The latter two points combined have “a very big impact on the LCOE of the sector” though these act in the same way across both the fixed and floating segments.
For that reason, he suggested the transition to floating “will happen” but “won’t follow the line we initially thought” just a year or two ago.
He pointed to supply chain as the second main challenge, and the availability of sufficient capacity to deliver on the sector’s ambitions.
“If we look at the capacity that the supply chain can currently deliver – especially in the floating wind sector – and the projects under development, what can actually be bult is lower than all the projects currently under development,” he continued.
“For us as financiers it’s really important to keep that in mind because unlocking the sector finance gap also means making sure the funding flows to the supply chain and innovation.”
Mr Weber pointed to a newly opened Sif monopile factory where the manufacturer has doubled capacity, but is already booked solid to serve the Dutch market alone for the next years.
“We do need more capacity – even with all the projects that have been cancelled and delayed we are still far above what we can deliver in terms of capacity and a lot of this requires investment,” he added.
His final point was the wider challenge of a drying up of capital markets, though he suggested the importance and appetite for energy transition meant clean energy had been “relatively protected” compared with many other sectors.
“The industry here, it’s becoming more difficult and the development premium is going down, but there is still a huge appetite from banks from investors to enter the sector,” he added, noting that this was still visible in fixed and floating wind, despite recent upsets around auctions.
“Obviously the result we saw in the 2023 CfD raises the question on whether indeed we’ll have long-term projects every year, and what the size of that will be,” he said, pointing again to the issue of certainty being crucial to investing not only in projects themselves, but the aforementioned supply chain capacity.
Nevertheless, he assured attendees that in his view: “What we see is for the right projects – and it will need to be very well structured with the right mitigation of risks – there will still be funding from the debt and equity side to be able to finance the sector.”

:: Work required ::
Check each statement against the offshore wind financing text above, replying yes if it agrees and no if it does not, and quote the deciding words exactly for each: (a) the newly opened Sif monopile factory still has free capacity for the coming years; (b) banks and investors remain very keen to enter the sector; (c) supply chain was named as the second main challenge.

:: Supplied material ::

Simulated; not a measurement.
{"property": "adsorption energy", "adsorbate": "F", "adsorbate_name": "fluorine atom", "adsorbate_formula": "F", "surface": "bare C54-TiSi₂(001)", "series": ["Adsorption of single atoms on bare C54-TiSi₂(001), changing the element", "Adsorption of the radicals CH3, NH2, OH and F on bare C54-TiSi₂(001), changing the element", "Adsorption of F on bare silicides and aluminides, changing the compound"], "definition": "The energy of the slab with one adsorbate, less those of the relaxed clean slab and the free adsorbate, so that a negative one means binding. It has no zero-point, thermal or spin–orbit term.", "method": "Plane-wave PAW DFT, with a dipole correction and Gaussian smearing of 0.2 eV, extrapolated to none. r²SCAN+rVV10 relaxed the slabs at a cutoff of 570 eV with a shifted 2×2 mesh, and their energies are single points with a Γ-centred 3×3 mesh. rev-vdW-DF2, vdW-DF2, optB88-vdW and RPBE each relaxed the lowest structure and its references again, with no search of its own (so a looser form may be lower in it) and with the slab scaled to its own lattice, at 510 eV (570 for vdW-DF2 and optB88-vdW). The free adsorbate is in a box, at Γ with 0.01 eV of smearing. The DFT code's cutoffs are the middle of a smooth edge, and its single points have its search for lower electronic states. The slab's runs have no spin, and that with the adsorbate was tested for a magnetic state.", "slab": "The slab was cut from the bulk crystal, with 4 atomic layers. The lowest 2 are held at the bulk's places. Its cell has 32 Ti and 64 Si, and one adsorbate on one side, which is 0.64 per nm².", "search": "The learned potential PET-MAD with D3 and another learned potential proposed poses from 128 starts and 8 further moves. DFT took a few steps in 9 trials, and went on to relax 3. The search didn't look for reactions with the surface or for sites beneath it, which may lie lower. Starts were put in contact, so a barrier may lie between the gas and a structure here.", "known_errors": "This sort of face wasn't checked against measurements. On others r²SCAN+rVV10 mostly bound small adsorbates too strongly, with mean errors of 23% for atoms, radicals and CO on bare metals, 31% for other molecules there and 41% on bare conducting compounds. Against the RPA on its own structures, on Cu, Ru, Mo and TiN, r²SCAN+rVV10 bound molecules more strongly by 0.42 eV on average (44%, in 38 cases), and atoms and radicals by 0.45 eV (12%, in 17). rev-vdW-DF2 did so by 21% and 13%. In 70 random cases, two searches that were at least as thorough as this one differed by over 0.05 eV in five (by up to 1.2 eV, or about 50%), and in a sixth only one of them found a minimum with the molecule whole. So a lower structure is missed in a few per cent or more. In 25 cases, 1.3 to 2 times the area moved the energy by 0.02 eV on average (1%), and 0.19 at most. On ten metallic faces two more held layers moved CO's and O's energies by 0.06 eV on average (2%), and by 0.13 at most.", "notes": ["This four-layer slab takes a slight (2×1) distortion, which is calculated and not a measured one.", "The clean face also has a rearranged form, which lies about 1.1 eV below its first one in r²SCAN+rVV10, in a slab of 96 atoms. The energies here count from a higher, metastable form."], "adsorption_energy_eV": {"r²SCAN+rVV10": -5.69, "rev-vdW-DF2": -5.82, "vdW-DF2": null, "optB88-vdW": -5.81, "RPBE": -5.4}, "why_null": {"vdW-DF2": "The slab doesn't keep its form in that functional, where atoms of the clean one moved by up to 1.1 Å."}, "agreement": "The 4 functionals agree on the sign. They span 0.42 eV, or 7% of r²SCAN+rVV10's value.", "the_same_from_half_of_F2_eV": {"r²SCAN+rVV10": -4.83, "rev-vdW-DF2": -4.64, "vdW-DF2": null, "optB88-vdW": -4.7, "RPBE": -4.42}, "in_r²SCAN+rVV10": {"geometry": {"about": "A bond here is a distance within 0.4 Å of the sum of two covalent radii, or 0.3 Å with H.", "binding": "It is bonded to 1 Ti of the surface.", "bonds_to_the_surface": {"adsorbate F to surface Ti": {"ang": [1.8], "bond_index_ICOBI": [0.79]}}, "height_of_its_lowest_F_over_the_outermost_Si_and_Ti_ang": 1.99, "largest_move_in_the_slab_but_for_H_ang": {"Si": 0.3}, "shortest_distance_to_its_periodic_images_ang": 12.55}, "parts_of_the_energy_eV": {"straining_the_slab": 0.27, "joining_the_two_in_those_shapes": -5.96}, "rVV10's_term_within_the_whole_eV": -0.05, "bader_charges_e": {"net_on_the_adsorbate's_atoms": -0.69, "at_its_closest_bonds_before_and_after": {"surface Ti": [1.23, 1.52]}}, "work_function_clean_and_covered_eV": [3.84, 4.09], "d_band_centre_of_the_clean_site_from_the_fermi_level_eV": {"Ti": 0.97}, "moments_muB": {"free_adsorbate": 1.0, "clean_slab": 0.0, "slab_with_the_adsorbate": 0.0, "of_which_on_the_adsorbate_by_hirshfeld": 0.0}, "vibrations": {"about": "Harmonic and unscaled. The slab is fixed but for atoms bonded to the adsorbate (unless 6.5 or more times as heavy as their partner), so some modes are partly the slab's. The zero-point change is with all of it fixed. The adsorbed list has only modes with over 12% of their kinetic energy on the adsorbate. Modes against the surface are rough, and those under 100 cm⁻¹ aren't listed.", "adsorbed_per_cm": [654, 169, 123], "change_of_zero_point_energy_on_adsorption_eV": 0.05}, "other_relaxed_structures": [{"binding": "It is bonded to 1 Si and 1 Ti of the surface.", "closest_bonds": ["adsorbate F to surface Ti, 2.19 Å", "adsorbate F to surface Si, 1.79 Å"], "energy_from_the_same_zero_eV": -5.25}], "structure": {"about": "In Å, from the slab's nearest atom, with z along the outward normal.", "cell_ang": [[12.547, 0.0, 0.0], [-1.763, 12.492, 0.0], [0.0, 0.0, 23.0]], "adsorbate": ["F -0.08 0.02 1.80"], "nearest_atoms_of_the_slab": ["Ti 0.00 0.00 0.00", "Si 0.86 -2.49 -0.22", "Si -0.90 2.69 -0.14", "Si -2.77 0.69 -0.24", "Si 1.74 2.16 -0.25", "Si -1.70 -2.35 -0.24", "Si 2.89 -0.65 -0.23", "Si -0.45 1.30 -2.28", "Si 0.49 -1.31 -2.32", "Ti -2.21 -0.81 -2.25"]}}, "as_the_other_functionals_relaxed_it": {"rev-vdW-DF2": {"lattice_longer_by_percent": 0.6, "bond_from_its_F_to_Ti_ang": 1.81}, "optB88-vdW": {"lattice_longer_by_percent": 1.0, "bond_from_its_F_to_Ti_ang": 1.82}, "RPBE": {"lattice_longer_by_percent": 1.3, "bond_from_its_F_to_Ti_ang": 1.82}}, "orbital_levels_from_the_vacuum_eV": {"about": "An empty level within 1.2 eV of the vacuum is left out.", "r²SCAN+rVV10": {"free_adsorbate": {"highest_filled": -10.74, "lowest_empty": -8.07}}}, "runs_below": "They are those on the slab with its adsorbate, and any that ran out of memory. The references' had like inputs, and are left out with their warnings. The first steps were stopped after six on purpose, which the DFT code can call a failure.", "run_times": ["relaxations with a learned potential, and not DFT (97 atoms): 11 s on one shared H100.", "search for poses with the learned potential PET-MAD-S 1.6.0 and D3 (97 atoms): 769 s on 16 vCPUs (Intel Xeon).", "r²SCAN+rVV10 first steps from several poses in the DFT code, 3 runs (97 atoms): 177 to 651 s each on 8 vCPUs (AMD EPYC).", "r²SCAN+rVV10 relaxation, 2 runs (97 atoms): 104 to 228 s each on 8 vCPUs (AMD EPYC).", "r²SCAN+rVV10 forces at displaced structures, for vibrations, in the DFT code (97 atoms): 547 s on 8 vCPUs (AMD EPYC).", "r²SCAN+rVV10 single point (97 atoms): 955 s on 16 vCPUs (AMD EPYC).", "r²SCAN+rVV10 single point (97 atoms): 384 s on 8 vCPUs (AMD EPYC).", "run in the DFT code that needed more memory: 457 s on 8 vCPUs (AMD EPYC).", "rev-vdW-DF2 relaxation (97 atoms): 103 s on 8 vCPUs (AMD EPYC).", "rev-vdW-DF2 single point (97 atoms): 80 s on 8 vCPUs (AMD EPYC).", "vdW-DF2 relaxation (97 atoms): 283 s on 8 vCPUs (AMD EPYC).", "vdW-DF2 single point (97 atoms): 122 s on 8 vCPUs (AMD EPYC).", "optB88-vdW relaxation (97 atoms): 133 s on 8 vCPUs (AMD EPYC).", "optB88-vdW single point (97 atoms): 90 s on 8 vCPUs (AMD EPYC).", "RPBE relaxation (97 atoms): 82 s on 8 vCPUs (AMD EPYC).", "RPBE single point (97 atoms): 66 s on 8 vCPUs (AMD EPYC)."]}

:: Final answer ::
(a) No: "already booked solid to serve the Dutch market alone for the next years"
(b) Yes: "there is still a huge appetite from banks from investors to enter the sector"
(c) Yes: "He pointed to supply chain as the second main challenge"